The trial court denied the defendants’ motion for summary disposition. A jury awarded Debano-Griffin $350,000 in damages, finding that that the defendants had violated the WPA.

The defendants appealed and the Court of Appeals reversed, concluding that Debano-Griffin’s WPA claim failed as a matter of law because she was not engaged in protected activity. The Michigan Supreme Court reversed this ruling and remanded the case to the Court of Appeals, directing the Court of Appeals to consider whether Debano-Griffin could demonstrate a causal connection between her protected activity and the defendants’ decision not to fund her position. In a split unpublished decision, the Court of Appeals again reversed the trial court’s order denying the defendants’ motion for summary disposition, this time holding that Debano-Griffin failed to establish a genuine issue of material fact as to the causal connection element of her claim. The Court of Appeals majority concluded that Debano-Griffin’s evidence established only a temporal relationship between her complaints and the elimination of her job. She established that her job was eliminated after she complained about possible unlawful activity, but she did not present evidence that her job was eliminated because she complained about possible unlawful activity. The judges in the majority also noted that neither the courts nor a jury may second-guess an employer’s business judgment (in this case, the commissioners’ decision regarding how to address the county’s budgetary problems). The dissenting judge would have affirmed the trial court’s ruling that Debano-Griffin presented sufficient evidence to establish causation.

Interesting side note to our readers in Mason County:  we also contract out ambulance services to Life EMS, in a contract that went into effect after the controvery in this situation went to court.  Can we be sure our tax dollars are being properly spent for such services?  I personally never saw and don't see any real attempt by Mason County officials to provide oversight as to whether our county money is used to fund other county's expenses in this regard. 

And there are few officials with enough courage to stand up and say something against their County's bureaucratic juggernaut like Cheryl Debano-Griffin did.

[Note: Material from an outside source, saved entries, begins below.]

Machine-learning estimates for possibly hypothetical materials (not simulated directly)

Ag₉GdO₁₇ [Imm2]; ML-r2SCAN meta-GGA; bulk modulus B: 110 GPa
a-Sc₀.₉Nd₀.₁O₁.₂₉As₀.₁₄ deposited on GaN; ML-r²SCAN with hybrid band edges (remark: a learned potential made the glass; this method failed a lab check; 4f levels left out); ΔE_c (insulator relative to the semiconductor): 1.5 eV
Fr2AlPt3O12 [R-3m]; ML-r2SCAN meta-GGA; formation energy: -1.1 eV/atom
WMn₈Si₁₅O₄₀ [P1̄]; ML-r²SCAN+U; bulk modulus B: 168 GPa
Mg₂₃.₇Al₂₁O₅₅.₃ glass; ML-r²SCAN+rVV10 (remark: a learned potential made the glass); formation energy per atom (E_form): -3.1 eV/atom
ZrSrB₂S₆ [R3̄], Hf_Zr, in the growth that favours it most; ML-r²SCAN+rVV10 with HSE06 band edges (remark: further charges may be stable); defect formation energy at mid-gap: 0.0 eV
Sn₃V₄O₁₄ [P2₁/c], (111̄) surface, from the bulk band edges; ML-r2SCAN meta-GGA; valence band maximum below the vacuum level: 6.1 eV
Bi₆Fe₇Nb₉Cs₈O₄₆ [P1̄]; ML-HSE06 hybrid DFT; high-frequency relative permittivity: 3.7
Bi₂Fe₂SrO₇ [P6₃/m], (0001) surface, from the bulk band edges; ML-r²SCAN+U; valence band maximum below the vacuum level: 4.4 eV
Si₂₈.₆Zr₃.₈Ti₂.₄O₅₆N₉.₁ glass; ML-r²SCAN+rVV10 (remark: a learned potential made the glass); ρ: 2.7 g/cm3
NpBa₃KS₆ [R3̄c], F_S, in the growth that favours it most; ML-r²SCAN+rVV10 with HSE06 band edges (remark: further charges may be stable); defect formation energy at mid-gap: 0.4 eV
MgTe/Hg0.625Mg0.375Te on MgS0.25Te0.75(001); ML-HSE06+SOC (remark: this method failed a lab check); ΔE_c (second layer relative to the first layer): -1.4 eV
CrSbSe₂ [P2₁/m]; ML-r²SCAN+rVV10; estimated VBM–CBM gap: 0.0 eV
Ag₉Pd₃Ba [C2/m], (010) surface; ML-r2SCAN meta-GGA; surface energy: 1.0 J/m^2
germanium-silicon-arsenic-tellurium-sulfur glass (8 at.% Ge, 10 at.% Si, 22 at.% As, 13 at.% Te and 47 at.% S); ML-r²SCAN+D3 (remark: a learned potential made the glass); formation energy per atom (ΔE_f): -0.2 eV/atom
amorphous As15Si25Te60; ML-r²SCAN+D3 (remark: a learned potential made the glass); estimated E_gap (excl. tail states): 1.2 eV
Ga₂In₂SrAs₂ [R3̄m]; ML-r²SCAN+rVV10; modulus of elasticity in shear: 36 GPa
amorphous Mg80La13Ge7 oxynitride with 58% N; ML-r²SCAN with HSE06's shift (remark: a learned potential made the glass; this method failed a lab check); estimated Tauc optical gap: 2.8 eV
HfAu2 [I4/mmm], (101) surface; ML-DFT (PBEsol); E_vac − E_F: 4.9 eV
V3Fe [Pm-3n], (210) surface; ML-r2SCAN meta-GGA; E_vac − E_F: 4.2 eV
RuAl(110) deposited on Li₃PO₄(010); ML-r²SCAN+rVV10 (remark: this method failed a lab check); W_sep: 0.6 J/m^2
Ta₃La₇Se₄O₃₀ [P1̄]; ML-r2SCAN meta-GGA; estimated VBM–CBM gap: 3.6 eV
amorphous Nb56In23La21 oxide; ML-r²SCAN+rVV10 (remark: a learned potential made the glass); ρ: 5.4 g/cm3
Cr₃TiO₈ [P1], at 300 K; ML-r²SCAN+U; lattice contribution to thermal conductivity in the isotopically pure limit: 12 W m⁻¹ K⁻¹
gallium-germanium-tellurium glass (6 at.% Ga, 43 at.% Ge and 51 at.% Te); ML-r²SCAN+D3 (remark: a learned potential made the glass); formation energy per atom (ΔE_f): 0.0 eV/atom
In₂CuPS₂ [I4̄m2], P_S; ML-HSE06 hybrid DFT (remark: further charges may be stable); (0/-1) defect level above the top of the valence band: 0.6 eV
FeCuKSe₂ [I4̄m2]; ML-r2SCAN meta-GGA; modulus of elasticity in shear: 18 GPa
CuInO2 [C2/m]; ML-r²SCAN+rVV10; formation energy: -1.3 eV/atom
HgCl2 [R-3]; ML-r²SCAN+rVV10; lattice contribution to the thermal conductivity at room temperature (directional average, single isotope per element, r2SCAN + BTE): 0.6 W m⁻¹ K⁻¹
MnBAlTe4 [Aem2], at 300 K; ML-r²SCAN+rVV10; lattice contribution to thermal conductivity in the isotopically pure limit: 5 W m⁻¹ K⁻¹
Sr2ScSbO6 [P21/c]; ML-r²SCAN, quasi-harmonic to first order; r²SCAN orientation-averaged coefficient of linear thermal expansion at room temperature: 8 ppm/K
C₃₂H₃₀Si₂ [P1̄]; ML-HSE06 hybrid DFT; estimated VBM–CBM gap: 2.6 eV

I would revise that to: "a very prolonged, expensive, and stressful victory" for a WPA participant. Looks like this happened around 2005, over 7 years ago, which is why WPA participants are far and few between. The Lake County officials fought this all the way to the Mich. Supreme Court before they could bring themselves to realize they were wrong. Does this tell us anything about the David vs. Goliath type of mentality by our very own local government's rule over employees? Good to see Cheryl had the guts and fortitude to see this thru to a positive conclusion.

Whistlebowing should be encouraged to stunt the waste of tax money and fraud, but the WPA on the Federal and State level are rather weak.  Federal employees wishing to invoke its protection fail on over 95% of the time for relief through it.  The relatively small percentage of government employees who “successfully” invoke whistleblower protection law still suffer significant personal and career damage.  Meanwhile, the perpetrators of fraud, waste, and abuse, including those who also are guilty of retaliation against the whistleblowers, routinely escape any discipline for their conduct, and the damages they cause continue unabated, as mentioned in this scholarly study.